2. A selectable tap outlet flow adjustor as claimed in claim 1, wherein the open voids of the control disk and the open running voids of the spray forming disk are sectors of those respective disks.

3. A selectable tap outlet flow adjustor as claimed in claim 1, wherein the adjustor has a body mountable to the delivery end of a tap and which is a short cylinder in form.

4. A selectable tap outlet flow adjustor as claimed in claim 1, wherein the adjustor is adapted to be inserted into the delivery end of a tap with an internal screw thread and has an external screw thread to be fastened to a tap end.

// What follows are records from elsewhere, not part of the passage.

Relaxed surfaces of TaNi6Sn (Pmm2)

Miller indices refer to the conventional cell with roughly a = 5.2 Å, b = 4.2 Å, c = 4.5 Å. A slab's termination, or an adsorbate's site, needn't be the most stable one. Unless it was free, the lattice is the bulk crystal's, which may come from another functional.

A (001) slab (12 Ni, 2 Sn and 2 Ta atoms), relaxed in RPBE with the first 8 atoms held:
16
Lattice="4.2764 0 0 0 5.2765 0 0 0 22.6087" pbc="T T F"
Ni 0 2.638 6.328
Ta 0 0 6.37
Ni 2.138 1.359 6.908
Ni 2.138 3.917 6.908
Ni 0 1.294 8.478
Ni 0 3.982 8.478
Ni 2.138 0 9.199
Sn 2.138 2.638 9.302
Ta 0 0 10.833
Ni 0 2.638 10.921
Ni 2.138 1.327 11.565
Ni 2.138 3.949 11.565
Ni 0 1.278 13.068
Ni 0 3.999 13.068
Ni 2.138 0 13.6
Sn 2.138 2.638 14.007

A (001) slab with Cl added as an adsorbate (1 Cl, 24 Ni, 4 Sn and 4 Ta atoms), relaxed in RPBE with the first 16 atoms held:
33
Lattice="4.2764 5.2765 0 -4.2764 5.2765 0 0 0 22.6087" pbc="T T F"
Sn -2.138 2.638 6.098
Sn 2.138 2.638 6.098
Ni -2.138 5.277 6.479
Ni 2.138 5.277 6.479
Ni 0 1.274 7.044
Ni 0 4.003 7.044
Ni 0 6.55 7.044
Ni 0 9.279 7.044
Ni -2.138 3.97 8.519
Ni 2.138 3.97 8.519
Ni -2.138 6.583 8.519
Ni 2.138 6.583 8.519
Ni 0 2.638 9.195
Ni 0 7.915 9.195
Ta 0 0 9.302
Ta 0 5.277 9.302
Sn -2.138 2.64 10.805
Sn 2.138 2.64 10.805
Ni -2.141 5.278 10.934
Ni 2.141 5.278 10.934
Ni 0 1.271 11.618
Ni 0 3.985 11.585
Ni 0 6.572 11.584
Ni 0 9.286 11.619
Ni -2.166 3.938 13.169
Ni 2.166 3.938 13.169
Ni -2.166 6.621 13.168
Ni 2.166 6.621 13.168
Ni 0 2.674 13.717
Ta 0 5.28 13.689
Ni 0 7.884 13.718
Ta 0 0.004 13.969
Cl 0 0.007 16.281

A (001) slab with OH added as an adsorbate (1 H, 24 Ni, 1 O, 4 Sn and 4 Ta atoms), relaxed in RPBE with the first 16 atoms held:
34
Lattice="4.2764 5.2765 0 -4.2764 5.2765 0 0 0 22.6087" pbc="T T F"
Sn -2.138 2.638 6.098
Sn 2.138 2.638 6.098
Ni -2.138 5.277 6.479
Ni 2.138 5.277 6.479
Ni 0 1.274 7.044
Ni 0 4.003 7.044
Ni 0 6.55 7.044
Ni 0 9.279 7.044
Ni -2.138 3.97 8.519
Ni 2.138 3.97 8.519
Ni -2.138 6.583 8.519
Ni 2.138 6.583 8.519
Ni 0 2.638 9.195
Ni 0 7.915 9.195
Ta 0 0 9.302
Ta 0 5.277 9.302
Sn -2.138 2.639 10.807
Sn 2.138 2.639 10.807
Ni -2.144 5.277 10.936
Ni 2.144 5.277 10.936
Ni 0 1.268 11.617
Ni 0 3.982 11.574
Ni 0 6.572 11.574
Ni 0 9.285 11.617
Ni -2.168 3.933 13.173
Ni 2.169 3.934 13.174
Ni -2.168 6.621 13.173
Ni 2.169 6.621 13.173
Ni 0 2.681 13.712
Ta 0 5.278 13.673
Ni 0 7.873 13.712
Ta 0.001 0 14.014
O 4.274 5.276 15.898
H 4.238 5.263 16.859

A (001) slab with OH added as an adsorbate (1 H, 24 Ni, 1 O, 4 Sn and 4 Ta atoms), relaxed in RPBE with the first 16 atoms held:
34
Lattice="4.2764 5.2765 0 -4.2764 5.2765 0 0 0 22.6087" pbc="T T F"
Sn -2.138 2.638 6.098
Sn 2.138 2.638 6.098
Ni -2.138 5.277 6.479
Ni 2.138 5.277 6.479
Ni 0 1.274 7.044
Ni 0 4.003 7.044
Ni 0 6.55 7.044
Ni 0 9.279 7.044
Ni -2.138 3.97 8.519
Ni 2.138 3.97 8.519
Ni -2.138 6.583 8.519
Ni 2.138 6.583 8.519
Ni 0 2.638 9.195
Ni 0 7.915 9.195
Ta 0 0 9.302
Ta 0 5.277 9.302
Sn -2.135 2.636 10.807
Sn 2.134 2.635 10.806
Ni -2.143 5.275 10.939
Ni 2.142 5.275 10.937
Ni -0.001 1.261 11.627
Ni -0.001 3.983 11.576
Ni -0.001 6.571 11.576
Ni -0.001 9.277 11.6
Ni -2.168 3.935 13.175
Ni 2.166 3.934 13.172
Ni -2.165 6.623 13.173
Ni 2.166 6.621 13.174
Ni 0 2.677 13.708
Ta -0.001 5.278 13.678
Ni 0.001 7.888 13.71
Ta -0.002 0.008 14.012
O -0.014 0.067 15.92
H -0.092 0.774 16.576

Relaxed structures: Ba4Hf3S10

In Ba4Hf3S10, every S atom was replaced by Se or Te. Each began in the structure of Ba4Hf3S10, and the atoms and the lattice relaxed within its symmetry.

Ba4Hf3S10 (I4/mmm), relaxed in PBEsol (VASP):
{"group": "I4/mmm", "cell": {"a": 4.928, "c": 35.117}, "sites": [["Ba", "4e", 0, 0, 0.3003], ["Ba", "4e", 0, 0, 0.4324], ["Hf", "2a", 0, 0, 0], ["Hf", "4e", 0, 0, 0.1428], ["S", "4c", 0, 0.5, 0], ["S", "4e", 0, 0, 0.0705], ["S", "4e", 0, 0, 0.213], ["S", "8g", 0, 0.5, 0.1389]]}

Ba4Hf3Se10 (I4/mmm), unstable to distortion according to a learned potential, relaxed in r2SCAN (VASP):
{"group": "I4/mmm", "cell": {"a": 5.198, "c": 37.071}, "sites": [["Ba", "4e", 0, 0, 0.3006], ["Ba", "4e", 0, 0, 0.4328], ["Hf", "2a", 0, 0, 0], ["Hf", "4e", 0, 0, 0.1435], ["Se", "4c", 0, 0.5, 0], ["Se", "4e", 0, 0, 0.0706], ["Se", "4e", 0, 0, 0.2135], ["Se", "8g", 0, 0.5, 0.1391]]}

Ba4Hf3Se10 (I4/mmm), unstable to distortion according to a learned potential, relaxed in PBEsol (VASP):
{"group": "I4/mmm", "cell": {"a": 5.151, "c": 36.582}, "sites": [["Ba", "4e", 0, 0, 0.3014], ["Ba", "4e", 0, 0, 0.4332], ["Hf", "2a", 0, 0, 0], ["Hf", "4e", 0, 0, 0.1443], ["Se", "4c", 0, 0.5, 0], ["Se", "4e", 0, 0, 0.0709], ["Se", "4e", 0, 0, 0.2145], ["Se", "8g", 0, 0.5, 0.1388]]}

Ba4Hf3Te10 (I4/mmm), unstable to distortion according to a learned potential, relaxed in PBEsol (VASP):
{"group": "I4/mmm", "cell": {"a": 5.54, "c": 38.954}, "sites": [["Ba", "4e", 0, 0, 0.3051], ["Ba", "4e", 0, 0, 0.4352], ["Hf", "2a", 0, 0, 0], ["Hf", "4e", 0, 0, 0.1475], ["Te", "4c", 0, 0.5, 0], ["Te", "4e", 0, 0, 0.0717], ["Te", "4e", 0, 0, 0.2176], ["Te", "8g", 0, 0.5, 0.1376]]}

Ba4Hf3Se10 (I4/mmm), held on the lattice of Ba4Hf3S10, relaxed in r2SCAN (VASP):
{"group": "I4/mmm", "cell": {"a": 4.973, "c": 35.568}, "sites": [["Ba", "4e", 0, 0, 0.3012], ["Ba", "4e", 0, 0, 0.4325], ["Hf", "2a", 0, 0, 0], ["Hf", "4e", 0, 0, 0.1451], ["Se", "4c", 0, 0.5, 0], ["Se", "4e", 0, 0, 0.0713], ["Se", "4e", 0, 0, 0.2162], ["Se", "8g", 0, 0.5, 0.138]]}

Ba4Hf3Se10 (I4/mmm), held on the lattice of Ba4Hf3S10, relaxed in PBEsol (VASP):
{"group": "I4/mmm", "cell": {"a": 4.928, "c": 35.113}, "sites": [["Ba", "4e", 0, 0, 0.3027], ["Ba", "4e", 0, 0, 0.4329], ["Hf", "2a", 0, 0, 0], ["Hf", "4e", 0, 0, 0.1463], ["Se", "4c", 0, 0.5, 0], ["Se", "4e", 0, 0, 0.0717], ["Se", "4e", 0, 0, 0.2175], ["Se", "8g", 0, 0.5, 0.1369]]}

5. A selectable tap outlet flow adjustor as claimed in claim 1, wherein the adjustor has a body mountable to the delivery end of a tap and the body and the spray forming disk are unitary/integrally formed or integrally assembled.

6. A selectable tap outlet flow adjustor as claimed in claim 1, wherein the adjustor has a holding body mountable to the delivery end of a tap and the holding body and the spray forming disk are separate and the holding body holds the control disk in use so that the control disk does not rotate with respect to the holding body.

7. A selectable tap outlet flow adjustor according to claim 1, wherein the spray forming disk or control disk comprises a turning lever, operable to rotate the disc and extending outside of the selectable tap outlet flow adjustor.

8. A selectable tap outlet flow adjustor according to claim 1, wherein at least some of the perforations have their flow output directed/slanted laterally/radially outwardly so that the spray has a broadened spread.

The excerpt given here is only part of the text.